This repo provides pipelines to consume several different data sources and clean, interpolate, and derrive quantities of interest in preparation for consumption for a downstream consumer.
Pipelines in this repo typically consist of a few steps:
- Data acquisition / sorting: download links, scripts or other info for getting the raw data from an upstream provider, and organizing in a rational manner (typically one subdirectory per month of raw data).
- Processing pipeline: a series of serially dependent slurm scripts that manage the main transforms, typically data cleaning and selection -> derived variable construction -> interpolation and integration -> downsampling -> output format construction.
As is generically true for essentially all data pipelines, provenance is crucial. Provenance records will look a bit different for each pipeline, but make sure to keep records of, at least:
- how to acquire the original upstream data (DOIs are the gold standard)
- what parameters were used in the pipeline
- git hash or release of the codebase of this repo reflecting its exact state when the pipeline was ran.
the provenance/
subdirectory here is an appropriate place for these records.

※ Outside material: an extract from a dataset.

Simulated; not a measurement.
{"series": "Ions by the loss of Br from MBr3(CO), in the gas", "what_changes": "the central atom, M", "about": "These values are gathered from the members' own records, and the series may have further members that aren't given here. A pair of members is compared in the methods that have both. The methods disagree on it if two put it in opposite orders, each by more than any stated margin, and it's otherwise too close to tell if one is within that margin. Signs are counted likewise. A percentage is null where the mean size is within the margin. Agreement between methods doesn't show that they're right.", "quantities": [{"quantity": "the threshold at 0 K of dissociative attachment, with the electron on what is lost, in eV", "methods_and_checks": ["A threshold is the least energy that an electron has to bring for the parts at rest, with no barrier or resonance calculated, and a negative one means that the step gives out energy. Single points in PySCF, in a triple-zeta basis with diffuse functions (quadruple zeta for CCSD(T)), on ωB97X-D3(BJ) structures, with a shared spin–orbit shift and, unless the value is vertical, zero-point energy. A member may never have been made. Thresholds of attachment aren't checked against measurements."], "members": [{"member": "e⁻ + BBr3(CO) → BBr2(CO) + Br⁻", "ωB97M-V": -0.57, "PBE0-D3(BJ)": -0.63, "r²SCAN-D4": -0.73, "B2GP-PLYP-D3(BJ)": -0.53, "CCSD(T)": -0.47}, {"member": "e⁻ + AlBr3(CO) → AlBr2(CO) + Br⁻", "ωB97M-V": 1.04, "PBE0-D3(BJ)": 0.85, "r²SCAN-D4": 0.76, "B2GP-PLYP-D3(BJ)": 1.07, "CCSD(T)": 1.12}, {"member": "e⁻ + GaBr3(CO) → GaBr2(CO) + Br⁻", "ωB97M-V": 0.28, "PBE0-D3(BJ)": 0.31, "r²SCAN-D4": 0.29, "B2GP-PLYP-D3(BJ)": 0.39, "CCSD(T)": 0.38}, {"member": "e⁻ + InBr3(CO) → InBr2(CO) + Br⁻", "ωB97M-V": 0.0, "PBE0-D3(BJ)": -0.03, "r²SCAN-D4": -0.06, "B2GP-PLYP-D3(BJ)": 0.02, "CCSD(T)": 0.03}], "agreement": {"margin": 0.05, "all methods": {"on_each_member's_sign": {"agree": 3, "disagree": 0, "too_close_to_tell": 1}, "on_each_pair's_order": {"agree": 6, "disagree": 0}}, "PBE0-D3(BJ) against ωB97M-V": {"on_each_member's_sign": {"agree": 3, "disagree": 0, "too_close_to_tell": 1}, "on_each_pair's_order": {"agree": 6, "disagree": 0}, "mean_difference": -0.0625, "mean_absolute_difference_as_percent_of_the_mean_size": 16.4, "mean_absolute_difference_in_changes_between_members_as_percent_of_their_mean_size": 13.5}, "r²SCAN-D4 against ωB97M-V": {"on_each_member's_sign": {"agree": 3, "disagree": 0, "too_close_to_tell": 1}, "on_each_pair's_order": {"agree": 6, "disagree": 0}, "mean_difference": -0.123, "mean_absolute_difference_as_percent_of_the_mean_size": 27.0, "mean_absolute_difference_in_changes_between_members_as_percent_of_their_mean_size": 19.0}, "B2GP-PLYP-D3(BJ) against ωB97M-V": {"on_each_member's_sign": {"agree": 3, "disagree": 0, "too_close_to_tell": 1}, "on_each_pair's_order": {"agree": 6, "disagree": 0}, "mean_difference": 0.05, "mean_absolute_difference_as_percent_of_the_mean_size": 10.6, "mean_absolute_difference_in_changes_between_members_as_percent_of_their_mean_size": 5.5}, "CCSD(T) against ωB97M-V": {"on_each_member's_sign": {"agree": 3, "disagree": 0, "too_close_to_tell": 1}, "on_each_pair's_order": {"agree": 6, "disagree": 0}, "mean_difference": 0.0775, "mean_absolute_difference_as_percent_of_the_mean_size": 16.4, "mean_absolute_difference_in_changes_between_members_as_percent_of_their_mean_size": 4.5}}}, {"quantity": "the threshold at 0 K of dissociative ionisation, in eV", "methods_and_checks": ["A threshold is the least energy that an electron has to bring for the parts at rest, with no barrier or resonance calculated, and a negative one means that the step gives out energy. Single points in PySCF, in a triple-zeta basis with diffuse functions (quadruple zeta for CCSD(T)), on ωB97X-D3(BJ) structures, with a shared spin–orbit shift and, unless the value is vertical, zero-point energy. A member may never have been made. The check that follows covers only the members that are marked as within it. On 16 measured thresholds of dissociative ionisation (of halomethanes, three hydrides and three carbonyls), ωB97M-V is off by a mean of 0.25 eV (2.1%), which passes the limit of 3% that was set beforehand, as do its trends."], "members": [{"member": "e⁻ + BBr3(CO) → BBr2(CO)⁺ + Br + 2 e⁻", "ωB97M-V": 10.51, "PBE0-D3(BJ)": 10.65, "r²SCAN-D4": 10.63, "B2GP-PLYP-D3(BJ)": 10.49, "CCSD(T)": 10.54}, {"member": "e⁻ + AlBr3(CO) → AlBr2(CO)⁺ + Br + 2 e⁻", "ωB97M-V": 11.13, "PBE0-D3(BJ)": 11.21, "r²SCAN-D4": 11.26, "B2GP-PLYP-D3(BJ)": 11.15, "CCSD(T)": 11.17}, {"member": "e⁻ + GaBr3(CO) → GaBr2(CO)⁺ + Br + 2 e⁻", "ωB97M-V": 10.83, "PBE0-D3(BJ)": 10.89, "r²SCAN-D4": 10.96, "B2GP-PLYP-D3(BJ)": 10.87, "CCSD(T)": 10.88}, {"member": "e⁻ + InBr3(CO) → InBr2(CO)⁺ + Br + 2 e⁻", "ωB97M-V": 10.67, "PBE0-D3(BJ)": 10.69, "r²SCAN-D4": 10.79, "B2GP-PLYP-D3(BJ)": 10.69, "CCSD(T)": 10.73}], "agreement": {"margin": 0.05, "all methods": {"on_each_member's_sign": {"agree": 4, "disagree": 0}, "on_each_pair's_order": {"agree": 5, "disagree": 0, "too_close_to_tell": 1}}, "PBE0-D3(BJ) against ωB97M-V": {"on_each_member's_sign": {"agree": 4, "disagree": 0}, "on_each_pair's_order": {"agree": 5, "disagree": 0, "too_close_to_tell": 1}, "mean_difference": 0.075, "mean_absolute_difference_as_percent_of_the_mean_size": 0.7, "mean_absolute_difference_in_changes_between_members_as_percent_of_their_mean_size": 18.8}, "r²SCAN-D4 against ωB97M-V": {"on_each_member's_sign": {"agree": 4, "disagree": 0}, "on_each_pair's_order": {"agree": 6, "disagree": 0}, "mean_difference": 0.125, "mean_absolute_difference_as_percent_of_the_mean_size": 1.2, "mean_absolute_difference_in_changes_between_members_as_percent_of_their_mean_size": 2.0}, "B2GP-PLYP-D3(BJ) against ωB97M-V": {"on_each_member's_sign": {"agree": 4, "disagree": 0}, "on_each_pair's_order": {"agree": 6, "disagree": 0}, "mean_difference": 0.015, "mean_absolute_difference_as_percent_of_the_mean_size": 0.2, "mean_absolute_difference_in_changes_between_members_as_percent_of_their_mean_size": 8.9}, "CCSD(T) against ωB97M-V": {"on_each_member's_sign": {"agree": 4, "disagree": 0}, "on_each_pair's_order": {"agree": 6, "disagree": 0}, "mean_difference": 0.045, "mean_absolute_difference_as_percent_of_the_mean_size": 0.4, "mean_absolute_difference_in_changes_between_members_as_percent_of_their_mean_size": 5.0}}}, {"quantity": "the threshold at 0 K of dissociative attachment, with the electron on what remains, in eV", "methods_and_checks": ["A threshold is the least energy that an electron has to bring for the parts at rest, with no barrier or resonance calculated, and a negative one means that the step gives out energy. Single points in PySCF, in a triple-zeta basis with diffuse functions (quadruple zeta for CCSD(T)), on ωB97X-D3(BJ) structures, with a shared spin–orbit shift and, unless the value is vertical, zero-point energy. A member may never have been made. Thresholds of attachment aren't checked against measurements."], "members": [{"member": "e⁻ + BBr3(CO) → BBr2(CO)⁻ + Br", "ωB97M-V": 0.9, "PBE0-D3(BJ)": 0.96, "r²SCAN-D4": 1.01, "B2GP-PLYP-D3(BJ)": 1.0, "CCSD(T)": 0.94}, {"member": "e⁻ + AlBr3(CO) → AlBr2(CO)⁻ (as loosely held pieces) + Br", "note": "AlBr2(CO)⁻ has 1 stretched or broken Al–C bond (3.96 Å). Without the long bond, its pieces are AlBr2 (Hirshfeld charge -0.94) and CO (Hirshfeld charge -0.06). So this value isn't comparable with an intact ion's.", "ωB97M-V": 1.92, "PBE0-D3(BJ)": 2.14, "r²SCAN-D4": 2.35, "B2GP-PLYP-D3(BJ)": 2.13, "CCSD(T)": 2.05}, {"member": "e⁻ + GaBr3(CO) → GaBr2(CO)⁻ (as loosely held pieces) + Br", "note": "GaBr2(CO)⁻ has 1 stretched or broken Ga–C bond (3.26 Å). Without the long bond, its pieces are GaBr2 (Hirshfeld charge -0.95) and CO (Hirshfeld charge -0.05). So this value isn't comparable with an intact ion's.", "ωB97M-V": 0.37, "PBE0-D3(BJ)": 0.6, "r²SCAN-D4": 0.68, "B2GP-PLYP-D3(BJ)": 0.6, "CCSD(T)": 0.51}, {"member": "e⁻ + InBr3(CO) → InBr2(CO)⁻ + Br", "ωB97M-V": -0.02, "PBE0-D3(BJ)": 0.08, "r²SCAN-D4": 0.13, "B2GP-PLYP-D3(BJ)": 0.0, "CCSD(T)": -0.01}], "agreement": {"margin": 0.05, "all methods": {"on_each_member's_sign": {"agree": 3, "disagree": 0, "too_close_to_tell": 1}, "on_each_pair's_order": {"agree": 6, "disagree": 0}}, "PBE0-D3(BJ) against ωB97M-V": {"on_each_member's_sign": {"agree": 3, "disagree": 0, "too_close_to_tell": 1}, "on_each_pair's_order": {"agree": 6, "disagree": 0}, "mean_difference": 0.153, "mean_absolute_difference_as_percent_of_the_mean_size": 19.0, "mean_absolute_difference_in_changes_between_members_as_percent_of_their_mean_size": 9.9}, "r²SCAN-D4 against ωB97M-V": {"on_each_member's_sign": {"agree": 3, "disagree": 0, "too_close_to_tell": 1}, "on_each_pair's_order": {"agree": 6, "disagree": 0}, "mean_difference": 0.25, "mean_absolute_difference_as_percent_of_the_mean_size": 31.2, "mean_absolute_difference_in_changes_between_members_as_percent_of_their_mean_size": 17.6}, "B2GP-PLYP-D3(BJ) against ωB97M-V": {"on_each_member's_sign": {"agree": 3, "disagree": 0, "too_close_to_tell": 1}, "on_each_pair's_order": {"agree": 6, "disagree": 0}, "mean_difference": 0.14, "mean_absolute_difference_as_percent_of_the_mean_size": 17.4, "mean_absolute_difference_in_changes_between_members_as_percent_of_their_mean_size": 11.7}, "CCSD(T) against ωB97M-V": {"on_each_member's_sign": {"agree": 3, "disagree": 0, "too_close_to_tell": 1}, "on_each_pair's_order": {"agree": 6, "disagree": 0}, "mean_difference": 0.08, "mean_absolute_difference_as_percent_of_the_mean_size": 10.0, "mean_absolute_difference_in_changes_between_members_as_percent_of_their_mean_size": 7.6}}}]}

Argo's GDACs provide the complete Argo dataset as netCDF files; they also publish a DOI-stamped release regularly. Prep this data for localGP as follows:
After downloading the DOI of interest or rsyncing one of the GDACs, sort the profile netCDF files into folders organized by month:
- The Argo DOI zips core and BGC profiles separately; at the time of writing, localgp-input only considers core profiles and assumes only the core archives are unzipped.
- Sort handled by
sort_argonc.py
, see top of that file for usage instructions. - Slurm it with
sort_argonc.slurm
if desired; those who feel fancy could write a loop over DACs (aoml bodc csio incois kma meds coriolis csiro jma kordi nmdis), or even parallelize at the sub-DAC level (aoml takes forever). - Note this copies, and does not move, profile .nc, which means you'll need enough disk to accommodate.
- Will create subdirectories
YYYY_MM
for each month of data under your target location.
Once input netCDF files are sorted by month, pipeline4localgp.sh
supports preparing these files for consumption by localGP. Start by setting appropriate variables for this run in the block at the top.
This script launches an appropriate pipeline of jobs on a slurm-managed cluster.
Preparing Argo data as represented by Argovis for consumption by localGP proceeds as follows:
argovis-dl.sh
will manage the download of Argo data from Argovis month by month; data will be placed in per-month folders in the same directory as the download script.
pipeline4localgp.sh
works similarly for Argovis as it does for Argo netCDF files; choose appropriate parameters in the block at the top, and then loop over months to generate viable localGP inputs.